Requirement: Transcribe the listing from its top line through the line with "GaH2Br5 (P1), relaxed". Keep it exact, both ends included, and add nothing.

Given information:
Relaxed crystal structures

GaH2Br5 (P1), relaxed in r2SCAN+rVV10:
{"group": "P1", "cell": {"a": 5.377, "b": 6.898, "c": 6.833, "alpha": 79.65, "beta": 67.73, "gamma": 65.17}, "sites": [["Ga", "1a", 0, 0, 0], ["H", "1a", 0.0338, 0.3947, 0.6123], ["H", "1a", 0.3592, 0.0807, 0.2251], ["Br", "1a", 0.0438, 0.2722, 0.1363], ["Br", "1a", 0.2061, 0.5206, 0.5074], ["Br", "1a", 0.4147, 0.6997, 0.93], ["Br", "1a", 0.616, 0.9192, 0.304], ["Br", "1a", 0.8123, 0.1329, 0.7305]]}

GaSeBr (Pnnm), relaxed in r2SCAN+rVV10:
{"group": "Pnnm", "cell": {"a": 5.655, "b": 15.313, "c": 3.805}, "sites": [["Ga", "4g", 0.0271, 0.3077, 0], ["Se", "4g", 0.2595, 0.1739, 0], ["Br", "4g", 0.2712, 0.4276, 0]]}

GaSeBr (Pnma), relaxed in r2SCAN+rVV10:
{"group": "Pnma", "cell": {"a": 15.51, "b": 3.827, "c": 5.514}, "sites": [["Ga", "4c", 0.189, 0.25, 0.0395], ["Se", "4c", 0.3233, 0.25, 0.2653], ["Br", "4c", 0.067, 0.25, 0.2745]]}

CuGaI2Br2 (P-4), relaxed in r2SCAN+rVV10:
{"group": "P-4", "cell": {"a": 5.943, "c": 10.795}, "sites": [["Cu", "1a", 0, 0, 0], ["Cu", "1b", 0, 0, 0.5], ["Ga", "2g", 0.5, 0, 0.2356], ["Br", "4h", 0.2709, 0.2337, 0.111], ["I", "4h", 0.2506, 0.7398, 0.3657]]}

GaSeBr (Pmn21), relaxed in r2SCAN+rVV10:
{"group": "Pmn2_1", "cell": {"a": 3.826, "b": 7.791, "c": 5.504}, "sites": [["Ga", "2a", 0, 0.1212, 0.0395], ["Se", "2a", 0, 0.8537, 0.265], ["Br", "2a", 0, 0.364, 0.2751]]}

GaSeBr (P21/c), relaxed in r2SCAN+rVV10:
{"group": "P2_1/c", "cell": {"a": 7.492, "b": 6.762, "c": 7.349, "beta": 117.12}, "sites": [["Ga", "4e", 0.0522, 0.1951, 0.9034], ["Se", "4e", 0.8423, 0.1503, 0.0789], ["Br", "4e", 0.3422, 0.368, 0.1045]]}

GaSeBr (P3m1), relaxed in r2SCAN+rVV10:
{"group": "P3m1", "cell": {"a": 3.809, "c": 6.506}, "sites": [["Ga", "1a", 0, 0, 0.156], ["Se", "1b", "1/3", "2/3", -0.0115], ["Br", "1a", 0, 0, 0.5048]]}
Relaxed structures: FeCo6Ge

In FeCo6Ge, one Co atom in 18 (site 1 of 2) was replaced by Ni or Ga. All runs used one cell of 24 atoms, in which the atoms and the lattice relaxed.

Ni substituting for Co (site 1 of 2) in FeCo6Ge (P-6m2), 1 in 18, spin-polarized, relaxed in PBEsol:
24
Lattice="4.9661 -0.0013 4.0133 -2.4842 4.3002 4.0133 -2.482 -4.2989 4.0134" pbc="T T T"
Fe 0 -0.002 0.007
Co 1.244 0.711 2.017
Ni -1.215 -2.164 4.013
Co 1.235 -2.148 4.017
Fe 0.002 0.001 4.006
Co 2.484 0.007 4.015
Co -1.248 2.145 4.011
Co 1.245 -3.583 6.027
Ge -2.474 -1.44 6.001
Co 0.007 -1.428 6.026
Ge 2.495 -1.438 6.039
Co -1.241 0.715 6.013
Co 1.237 0.718 6.015
Co 3.722 0.717 6.02
Co -2.478 2.867 6.01
Ge 0 2.866 6.02
Co 2.478 2.868 6.025
Co -1.235 -2.144 8.026
Co 1.225 -2.14 8.025
Co -2.488 0.006 8.023
Fe -0.007 0.004 8.027
Co 2.466 0.009 8.028
Co 1.24 2.141 8.027
Co 1.24 0.708 10.028

Ni substituting for Co (site 1 of 2) in FeCo6Ge (P-6m2), 1 in 18, spin-polarized, relaxed in r2SCAN (doubtful):
24
Lattice="5.0436 -0.0617 4.1169 -2.5752 4.337 4.1169 -2.4744 -4.2858 4.1243" pbc="T T T"
Fe -0.027 0.024 0.121
Fe -0.036 0.007 3.999
Co 1.246 -2.168 4.141
Ni -1.253 -2.136 4.122
Co 2.491 -0.043 4.137
Co 1.24 2.145 4.137
Co -1.295 2.198 4.099
Co -1.229 0.734 6.127
Co 1.26 0.699 6.148
Co -1.18 -3.553 6.194
Ge 2.611 -1.546 6.206
Ge -2.407 -1.44 6.155
Co 0.117 -1.418 6.157
Co -3.765 0.656 6.203
Co 3.751 0.682 6.177
Co -2.564 2.846 6.166
Co 2.491 2.831 6.205
Ge -0.086 2.897 6.177
Co 1.221 -2.157 8.233
Fe -0.071 0.032 8.239
Co 2.471 0.007 8.245
Co -2.551 0.053 8.22
Co 1.229 2.125 8.217
Co -1.259 0.683 10.351

Ga substituting for Co (site 1 of 2) in FeCo6Ge (P-6m2), 1 in 18, spin-polarized, relaxed in PBEsol:
24
Lattice="4.9511 0.0434 4.0447 -2.4379 4.3095 4.0447 -2.5121 -4.351 4.0433" pbc="T T T"
Co -0.049 -1.426 1.984
Co 1.211 0.757 2.06
Ga -1.12 -2.254 4.044
Co -2.451 -0.058 4.047
Fe 0.046 0.018 4.05
Co 2.508 0.048 4.023
Fe -2.43 4.262 4.039
Co -1.225 2.114 4.066
Ge 2.391 -1.367 6.002
Co 1.193 -3.577 6.059
Ge -2.571 -1.428 6.131
Co -0.053 -1.425 6.105
Co -1.255 0.714 6.073
Co 1.221 0.764 6.069
Co 3.701 0.766 6.067
Ge -0.015 2.911 6.067
Co 2.462 2.914 6.064
Co -1.219 -2.173 8.107
Co 1.264 -2.155 8.085
Co -2.431 -0.06 8.111
Fe 0.028 -0.014 8.088
Co -1.162 2.138 8.066
Co 1.274 2.145 8.07
Co 1.209 0.761 10.071
Relaxed structures: CoAg2Cu

Films of CoAg2Cu with (110) faces were cut to different thicknesses. Each has the bulk's composition, and bare surfaces. The in-plane lattice was held at the bulk's, and all atoms relaxed.

The (110) surface of CoAg2Cu (P4mm), 3.8 Å film, spin-polarized, relaxed in PBEsol (Quantum ESPRESSO):
8
Lattice="7.5255 0 0 0 3.8337 0 0 0 14.9208" pbc="T T F"
Ag 5.758 0 6.401
Ag 3.717 1.917 6.4
Cu 0.031 1.917 6.585
Co 1.783 0 6.822
Co 1.783 1.917 8.099
Cu 0.031 0 8.336
Ag 3.717 0 8.521
Ag 5.758 1.917 8.52

The (110) surface of CoAg2Cu (P4mm), 5.8 Å film, spin-polarized, relaxed in PBEsol (Quantum ESPRESSO):
12
Lattice="7.5255 0 0 0 3.8337 0 0 0 16.8417" pbc="T T F"
Ag 5.815 0 6.314
Ag 3.576 1.917 6.378
Cu 0.17 1.917 6.672
Co 1.737 0 6.969
Ag 3.845 0 8.421
Cu 7.415 0 8.421
Co 1.825 1.917 8.421
Ag 5.709 1.917 8.421
Co 1.737 0 9.873
Cu 0.17 1.917 10.17
Ag 5.815 0 10.527
Ag 3.576 1.917 10.464

The (110) surface of CoAg2Cu (P4mm), 7.7 Å film, spin-polarized, relaxed in PBEsol (Quantum ESPRESSO):
16
Lattice="7.5255 0 0 0 3.8337 0 0 0 18.7626" pbc="T T F"
Ag 5.858 0 6.313
Ag 3.563 1.917 6.374
Cu 0.18 1.917 6.655
Co 1.698 0 6.949
Ag 5.725 1.917 8.314
Ag 3.748 0 8.395
Co 1.779 1.917 8.407
Cu 0.025 0 8.548
Cu 0.025 1.917 10.214
Co 1.779 0 10.356
Ag 5.725 0 10.448
Ag 3.748 1.917 10.367
Co 1.698 1.917 11.814
Cu 0.18 0 12.108
Ag 3.563 0 12.389
Ag 5.858 1.917 12.449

Response below:
Relaxed crystal structures

GaH2Br5 (P1), relaxed in r2SCAN+rVV10:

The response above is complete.